Path Planning methods for autonomous control of Unmanned Aerial Vehicle (UAV) swarms are on the rise because of all the advantages they bring. There are more and more scenarios where autonomous control of multiple UAVs is required. Most of these scenarios present a large number of obstacles, such as power lines or trees. If all UAVs can be operated autonomously, personnel expenses can be decreased. In addition, if their flight paths are optimal, energy consumption is reduced. This ensures that more battery time is left for other operations. In this paper, a Reinforcement Learning based system is proposed for solving this problem in environments with obstacles by making use of Q-Learning. This method allows a model, in this particular case an Artificial Neural Network, to self-adjust by learning from its mistakes and achievements.
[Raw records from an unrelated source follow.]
{"compound": "Ho3 O7 Re1", "space_group": "No. 63", "system": "oxygen vacancy diffusion, path: the easiest", "method": "ML-r2SCAN on a learned potential's paths", "migration barrier [eV]": 0.7}
{"compound": "Al2 Ge2 S7", "space_group": "No. 44", "method": "ML-HSE06", "predicted band-gap energy [eV]": 2.5}
{"compound": "non-crystalline Sb-Se-As (36 at.% Se and 18 at.% As, balance Sb)", "method": "ML-r2SCAN+rVV10", "remark": "a learned potential made the glass", "energy of formation ΔEf [eV per atom]": 0.0}
{"compound": "Ag2 O25 Zr12", "space_group": "No. 1", "method": "ML-HSE06", "remark": "without LO-TO splitting", "highest phonon wavenumber at q = 0 (without LO–TO splitting) [cm-1]": 793}
{"compound": "Mg3(PO4)2", "space_group": "Amm2", "method": "ML-r2SCAN", "formation energy [eV per atom]": -2.8}
{"compound": "C24H18N6O2", "space_group": "No. 2", "system": "oxygen vacancy diffusion, ion charge: -2, path: the easiest", "method": "ML-r2SCAN on a learned potential's paths", "migration barrier [eV]": 1.2}
{"compound": "CuZr2O5", "space_group": "Cc", "system": "temperature: 300", "method": "ML-r2SCAN", "average lattice thermal conductivity κL at 300 K without isotope scattering (Boltzmann transport equation, r2SCAN) [W/m·K]": 4}
{"compound": "Cs2 H6 Pt1", "space_group": "No. 225", "method": "ML-r2SCAN", "formation energy [eV per atom]": -0.4}
{"compound": "cubic LaN(100) on rhombohedral NaInS2(10-14)", "method": "ML-r2SCAN+rVV10", "remark": "this method failed a lab check", "W_sep [J/m^2]": 0.9}
{"compound": "Mo3Te4", "space_group": "R-3", "method": "ML-r2SCAN", "average linear thermal expansivity at T = 300 K [ppm/°C]": 10}
{"compound": "Hf1 Mg1 Rh4 Sc2", "space_group": "No. 166", "method": "ML-r2SCAN", "formation energy [eV per atom]": -1.0}
{"compound": "As29 Ca3 Cs15 Mg21 Si8", "space_group": "No. 72", "method": "ML-r2SCAN", "G [GPa]": 19}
compound  symmetry  theory  ionic dielectric constant
Sn₂CoZnO₆  R3  ML-r2SCAN+U and HSE06  8.3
{"compound": "Sm9MnAlGa3P2S24", "space_group": "F222", "system": "at 300 K", "method": "ML-r2SCAN", "frequency at which the normalised accumulated lattice thermal conductivity reaches 50% [cm^-1]": 31.5}
{"compound": "Nb2Cu3Au3Se12S4", "space_group": "Cmm2", "system": "at a temperature of 300 K", "method": "ML-r2SCAN", "frequency at which the normalised accumulated lattice thermal conductivity reaches 50% [cm^-1]": 22.4}
{"compound": "MgTa2O6", "space_group": "Imm2", "system": "at 300 K", "method": "ML-r2SCAN", "frequency at which the normalised accumulated lattice thermal conductivity reaches 50% [cm^-1]": 73.0}
{"compound": "Ba6Dy2Th3SnS17", "space_group": "Imma", "system": "at a temperature of 300 K", "method": "ML-r2SCAN", "frequency at which the normalised accumulated lattice thermal conductivity reaches 50% [cm^-1]": 30.4}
Formula	Space group	Theory	Absorptive part of the interband relative permittivity at 1 eV
orthorhombic TaCo12Sn3	Pmmm, No. 47	ML-r2SCAN	42.6
hexagonal LaCo3Ga2	P6/mmm, No. 191	ML-r2SCAN	36.6
ThSn3	Pm-3m	ML-r2SCAN	29.0
tetragonal LaCo2B2C	I4/mmm, No. 139	ML-r2SCAN	30.8
YWC2	Pnma	ML-r2SCAN	21.6
RuPtIn2	R-3m	ML-r2SCAN	25.4
tetragonal Pd5Pt4Ba4	I4/m, No. 87	ML-r2SCAN	21.9
tetragonal Ca2Y2Bi2S	I4/mmm, No. 139	ML-r2SCAN+rVV10	7.5
rhombohedral Ce11Cu26O34	R-3m, No. 166	ML-r2SCAN+U	1.16
orthorhombic Pd8BiAs2	Imm2, No. 44	ML-r2SCAN	39.8
RhEr9Al2	P3m1	ML-r2SCAN	40.2
monoclinic CuIn3Ga3Sn2	Pm, No. 6	ML-r2SCAN	90
triclinic Ba3LaNbAl2Ag	P1, No. 1	ML-r2SCAN	29.2
trigonal AlIr2O6	P-31m, No. 162	ML-r2SCAN+U	8.6
orthorhombic Ba3Ni3Ga8	Immm, No. 71	ML-r2SCAN	29.4
orthorhombic YNbGe4	Amm2, No. 38	ML-r2SCAN	31.6
tetragonal Sc6Rh3Se5S7	P4/mbm, No. 127	ML-r2SCAN	4.81
trigonal Ba2Zn6In	P-3m1, No. 164	ML-r2SCAN	46.0
rhombohedral YSc2C	R-3m, No. 166	ML-r2SCAN	23.2
Y4Ni2InGe4	C2/m	ML-r2SCAN	24.8
monoclinic Sr2MgTa3Ga11Rh3	Cm, No. 8	ML-r2SCAN	34.0
tetragonal Ta2RhPd	P4/mmm, No. 123	ML-r2SCAN	30.3
tetragonal Au5InBa	P4/mmm, No. 123	ML-r2SCAN	36.3
orthorhombic Sb5Cu2Si	Pbam, No. 55	ML-r2SCAN	51.0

crystal & symmetry & functional & valence spin splitting coefficient α [eV Å] \\
\hline
Rb2AcBiO4 & P2/m & ML-r2SCAN + spin-orbit coupling & 0.0000 \\
BaNbHTeO$_{6}$ & P2$_{1}$/c, No. 14 & ML-r2SCAN + spin-orbit coupling & 0.0000 \\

Regardless of the size of the map or the number of UAVs in the swarm, the goal of these paths is to ensure complete coverage of an area with fixed obstacles for tasks, like field prospecting. Setting goals or having any prior information aside from the provided map is not required. For experimentation, five maps of different sizes with different obstacles were used. The experiments were performed with different number of UAVs. For the calculation of the results, the number of actions taken by all UAVs to complete the task in each experiment is taken into account. The lower the number of actions, the shorter the path and the lower the energy consumption. The results are satisfactory, showing that the system obtains solutions in fewer movements the more UAVs there are. For a better presentation, these results have been compared to another state-of-the-art approach.

翻译：针对无人机集群自主控制的路径规划方法因其带来的诸多优势而日益受到关注。需要多架无人机自主控制的场景越来越多，这些场景中通常存在大量障碍物，例如电力线或树木。若所有无人机都能实现自主运行，则可降低人员成本。此外，若其飞行路径达到最优，则可减少能耗，从而为其他任务预留更多电池续航时间。本文提出一种基于强化学习的系统，通过利用Q-学习来解决存在障碍环境下的这一问题。该方法允许模型（在此具体案例中为人工神经网络）通过从自身错误与成就中学习进行自我调整。无论地图尺寸或集群中无人机数量如何，这些路径的目标是确保对有固定障碍物的区域实现完全覆盖（例如用于田野勘探等任务）。除提供的地图外，无需设定目标或任何先验信息。实验采用了五张不同尺寸、包含不同障碍物的地图，并针对不同数量的无人机进行实验。结果计算中考虑了每次实验中所有无人机完成任务所采取的动作次数。动作次数越少，路径越短，能耗越低。结果令人满意，表明系统中无人机数量越多，其获取解决方案所需的移动步数越少。为更清晰地呈现，这些结果已与另一项前沿方法进行了对比。